The piece, “Native Hosts,” Hock E Aye Vi Edgar Heap of Birds (Cheyenne, Arapaho), consisted of five metal panels that include the names of the Kaw, Potawatomi, Ioway, Ne Me Ha Ha Ki, and Kickapoo tribes. The theft came just weeks after four panels in the installation were vandalized in an unrelated incident by two defendants in September 2021. Within a day, KUPD recovered and returned to the panel to the university’s Spencer Museum of Art.

John Wichlenski and Samuel McKnight, both 23, faced charges of theft of a value of at least $1,500 but less than $25,000 — level-9 felonies. The defendants agreed to diversions, and as a part of their diversion agreements, both participated in a restorative justice circle facilitated by Building Peace that included representatives from Spencer Museum and KU’s First Nations Student Association (FNSA)

Before the presentation, Spencer Museum of Art Director Saralyn Reece Hardy spoke about “Native Hosts,” noting their thought-provoking design, utilizing the names of tribes who once occupied Kansas before they were displaced.
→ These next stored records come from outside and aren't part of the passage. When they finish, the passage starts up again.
DFT results

Pt5InGe in P4/mmm, #123 by GGA-PBEsol => c33 290.4 GPa, c44 81.52 GPa, ν_VRH 0.349, longitudinal sound speed in the polycrystalline material 4.295 km s⁻¹, transverse elastic wave velocity in the polycrystal 2.071 km s⁻¹, ΘD (elastic) 274.4 K
Mn2GeI6 in C2/m, #12 by HSE => calculated energy gap 2.98 eV
Cd3Hg2Zn3S8 in P3m1, #156, ε_[0001] = -1%, uniaxial by GLLB-SC => calculated energy gap 1.59 eV
ZrAuSb in Pnma, #62 by GGA-PBEsol => density of electronic states g(E) within roughly 0.4 eV on either side of the Fermi level 0.436 states/eV per atom
Ti5TaPt6 in Cmmm, #65 by GGA-PBEsol => average volume per atom 15.1 Å^3/atom
Cu3TeS3F in R3m, #160 by r²SCAN => average volume per atom 18.5 Å^3/atom
R-niobium(V) oxide, (100)-plane biaxial strain: +1.5%, cell clamped out of plane by HSE => calculated energy gap 3.93 eV [measured: unstrained Nb2O5 (phase not stated): band gap = 3.4 eV (approximate)]
B2 uranium antimonide by HSE03 => density of electronic states g(E) within roughly 0.2 eV on either side of the Fermi level 0.665 states/eV per atom, DOS spin polarization near EF 70.91 %, largest single-site spin moment (m_max) 2.681 μB [measured: USb (Fm-3m): ordered moment = 2.82 μB (for U, antiferromagnetic)]
Fe2B (diiron boride) in I4/mcm, #140, -1.2% biaxial strain parallel to (001) by GGA-PBEsol => ΔE vs. the undeformed cell 4.629 meV atom⁻¹, half-trace of the in-plane stress tensor (compression negative) -7.156 GPa
WMoCo in P3m1, #156 by r²SCAN => lattice constant a 2.709 Å, unit-cell edge length c 6.857 Å, crystallographic density Dx 12.91 g/cc, mean nearest-neighbour (NN) spacing 2.687 Å
C12H14Cl4N4O2Pt in P-1, #2 by HSE06+D3(BJ) => CBM effective mass 2.75 m₀
Ga4PAsSb2 in Amm2, #38, under 1 GPa pressure by r²SCAN => bulk modulus B 69 GPa
Ta5Ni in Cmmm, #65 by EAM (force field) => Hill-averaged shear modulus GH 46.76 GPa, modulus of elasticity (Hill average) 127.9 GPa, energy relative to the P4/mmm phase 23.62 meV atom⁻¹, ν_VRH 0.368, longitudinal sound speed in the polycrystalline material 3.757 km s⁻¹, transverse elastic wave velocity in the polycrystal 1.719 km s⁻¹
Ba3Sc2Cu2O5S2 in I4/mmm by GGA-PBEsol => E_form -2.50 eV/atom
2H-YCuO2 in P6_3/mmc, #194, -4.5% biaxial strain parallel to (0001) by HSE (remark: doubtful: two programs disagree under PBEsol) => 193 nm extinction coefficient 0.701
rock-salt mercuric sulfide in Fm-3m, #225 by r²SCAN+D3(BJ) => average volume per atom 20.8 Å^3/atom [measured: HgS (F-43m): volume = 25.05 Å³/atom (diffraction)]
AuPb in P6_3/mmc, #194, keeping the AuSn lattice by r²SCAN => mean nearest-neighbour (NN) spacing 2.838 Å, average of the 6 shortest interatomic distances from the Pb site 2.878 Å
PbHg3TeSe3 in Cm, #8 by vdW-DF-cx => harmonic average of the effective mass of holes over crystal directions 0.444 m₀
WCrSi4C6 in P3m1, #156, (0001)-plane biaxial strain: +2.4%, cell clamped out of plane by GGA-PBEsol => density of electronic states g(E) within roughly 0.4 eV on either side of the Fermi level 0.253 states/eV per atom, DOS spin polarization near EF 13.71 %, largest single-site spin moment (m_max) 1.905 μB, half-trace of the in-plane stress tensor (compression negative) 12.03 GPa
CeAu2Sn2 in I4/mmm, #139 by DFT-LDA (remark: doubtful) => density of electronic states g(E) within roughly 0.2 eV on either side of the Fermi level 2.812 states/eV per atom, largest single-site spin moment (m_max) 0.851 μB
Ir7Pt in Fmm2, #42, ε_[001] = -1.5%, uniaxial by PET-OMAD-S (machine-learned potential) => ΔE vs. the undeformed cell 5.383 meV atom⁻¹, stress along the uniaxial loading direction (positive for tension) -8.404 GPa
hexagonal Sb2Te, ε_[11-20] = -3%, uniaxial by rVV10 => density of electronic states g(E) within roughly 0.2 eV on either side of the Fermi level 0.081 states/eV per atom, ΔE vs. the undeformed cell 4.708 meV atom⁻¹, stress along the uniaxial loading direction (positive for tension) -1.402 GPa
K6OSe2 in P-3m1, #164, applied [1-100]–[0001] shear of +4.5% by HSE => absorption edge at α = 10 μm⁻¹ 3.860 eV, reflectance at 589 nm 10.17 %, index of refraction at 589 nm 1.936, 589 nm extinction coefficient 0.000, index of refraction at 193 nm 1.986, 193 nm extinction coefficient 1.513
PbMgS2 in P3m1, at 8 GPa by WC => calculated energy gap 0.75 eV
Ag7Co2Sn2Sb in P-3m1, #164, under 12 GPa pressure by GGA-PBEsol => lattice constant a 4.435 Å, unit-cell edge length c 10.95 Å, crystallographic density Dx 10.97 g/cc, mean nearest-neighbour (NN) spacing 2.676 Å, average of the 8 shortest interatomic distances from the Co site 2.700 Å
LuScNb2Si2 in Ima2 by HSE03 => density of electronic states g(E) within roughly 0.4 eV on either side of the Fermi level 0.626 states/eV per atom
Ce2Ir3PdSi4 in P-4m2, at 10 GPa by r²SCAN => magnetization M 0.12 μB/atom
C4N5O3 in P-1, #2, under 4.5 GPa pressure by TM => density of electronic states g(E) within roughly 0.4 eV on either side of the Fermi level 0.201 states/eV per atom
W3VS8 in P-6m2, #187, keeping the W3VSe8 lattice by BEEF-vdW => magnetization M 0.08 μB/atom
MnFeSe2 in P-4m2, #115 by r²SCAN+rVV10 => density of electronic states g(E) within roughly 0.2 eV on either side of the Fermi level 0.474 states/eV per atom, mean magnitude of the group velocity on the Fermi surface 3.642 10⁵ m/s, DOS spin polarization near EF 0.77 %, largest single-site spin moment (m_max) 2.792 μB
Pb5STe4 in Imm2, #44 by GGA-PBEsol => CBM effective mass 0.58 m₀
TlGeTe3 in P-31m, #162 by r²SCAN => density of electronic states g(E) within roughly 0.2 eV on either side of the Fermi level 0.365 states/eV per atom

Native American Student Success Coordinator Lori Hasselman opened the public apology at 2:00 p.m. on Saturday, Dec. 9, to a crowd gathered at the site of the theft in front of The Spencer Museum of Art.



“Restoration is tough,” Hasselman said in her opening statements, “It’s difficult, and it is not easy and it is also very beautiful at the same time. It is having a hard conversation; for some of us, it is confronting trauma.”